Municipal Museum of the Kalavrita Holocaust

The Museum of the Kalavrita Holocaust is inextricably linked to the martyrdom past of the city and is loaded with emotion and memories.

On 13 December 1943 it was destined to play a leading role in the tragedy, as the German soldiers separated the population of Kalavrita in this place. Men and teenagers were taken to be executed, while young children, women and the elderly were locked inside the school, which was set on fire. This is where the horrific separation and all the brutality of Nazism was experienced.

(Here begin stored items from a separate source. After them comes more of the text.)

Simulation summary

At the r2SCAN+rVV10 level, a surface O atom (bonded to Si, and to Si of the adsorbate; 0.1 Å above the adsorbate-free surface's top heavy atom) beside the adsorbed product of the step O-SiH2I* + H2O → O-SiH2(OH)* + HI (earlier: SiH2I2 binds at O-H and loses I as HI) on α-cristobalite SiO2(101) with 4.9 single silanols per nm² (coverage 0.61 per nm²) (remark: the product may have lower forms) shows a d_O-Si of 1.60 angstrom and an O(surface)-Si(adsorbate) bond distance of 1.62 angstrom.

At the r2SCAN meta-GGA level, rhombohedral HfCaO₃ (R3̄) shows a volume of 13.5 Å³ per atom.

Calculations on wurtzite MgSe (space group P63mc) with the Wannier-Mott model (on r2SCAN's masses and permittivity) (remark: by the Wannier-Mott model) yield a calculated excitonic binding energy entering the optical bandgap of 0.12 eV.
Calculations on ordered Mg<sub>0.25</sub>Hg<sub>0.75</sub>S (space group I-42m, No. 121) with the Wannier-Mott model (on r2SCAN's masses and permittivity) (remark: by the Wannier-Mott model) yield a calculated excitonic binding energy entering the optical bandgap of 0.02 eV.
Calculations on Ag<sub>2</sub>HgGeTe<sub>4</sub> (space group I-4, No. 82) with the Wannier-Mott model (on r2SCAN's masses and permittivity) (remark: by the Wannier-Mott model) yield a calculated excitonic binding energy entering the optical bandgap of 0.00 eV.
Calculations on chalcopyrite silver gallium selenide with the Wannier-Mott model (on r2SCAN's masses and permittivity) (remark: by the Wannier-Mott model) yield a calculated excitonic binding energy entering the optical bandgap of 0.02 eV.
Simulation summary

According to v2-sregTM, monoclinic Nb₂NiBi (space group P2₁/m, no. 11) (+1% isotropic strain within the (010) plane) has a D(E) averaged from about 0.2 eV below to about 0.2 eV above EF of 0.839 states/eV per atom.
According to DFT (PBEsol), tetragonal ScIrNiGe₂ (space group I-4m2, no. 119) has a D(E) averaged from about 0.2 eV below to about 0.2 eV above EF of 0.695 states/eV per atom.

- Ir(111)-(2×2) with 0.25 ML of O in fcc sites, surface O atom (bonded to Ir, and to C of the adsorbate; 0.8 Å above the adsorbate-free surface's top heavy atom) beside reacted EtCOOH (split into C3H5O (on Ir and O) and OH (on Ir)), areal coverage of 0.98 per square nanometer: r2SCAN+rVV10 (remark: other products may be lower) O–Ir bond length 2.07 Å, r(O_surf–C_ads) 1.27 Å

formula & space group & functional & result \\
\hline
(H3O)FeO(AsF6)2 & Pnma & r2SCAN+U+rVV10 & formation energy -2.01 eV per atom \\
Li5Cd4Al2VS12 & P-4 & DFT (r2SCAN) & volume 21.8 Å³ per atom \\
Co5Cu3Be6 intermetallic & P4/mmm & DFT (r2SCAN) & volume 9.2 Å³ per atom \\
scandium zirconium oxide (Sc2ZrO5) & P2_1/c & DFT (r2SCAN) & density 4.62 g/cm³; energy above competing phases 29 meV/atom; cohesive energy 7.28 eV/atom \\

With personal belongings of those executed, photographs, historical documents and artists' works inspired by the sacrifice of the Kalavritans, the Museum vividly captures the atrocity as it takes us on a tour through time and history. At the entrance of the Museum, the shocking sculpture of the Suffering Mother, conveys the anguish, and the mourning experienced by the Kalavritans in 1943, but also the fortitude, the tremendous freedom to fight with all your strength to rebuild your life from the beginning.

On 13 December 1943 the school was burnt to the ground and after the liberation it was rebuilt according to its original plan. In 1955 it was reopened as a school, while in 1986 it was declared a historical monument by the Ministry of Culture and it was decided to house the Municipal Museum of the Kalavritan Holocaust, which was inaugurated on 9 January 2005 (by the former President of the Hellenic Republic, Mr. Konstantinos Stephanopoulos). It is worth mentioning that there is a digital tour application available for the exhibition areas of the Museum and the monuments of the martyred city of Kalavrita and the wider region.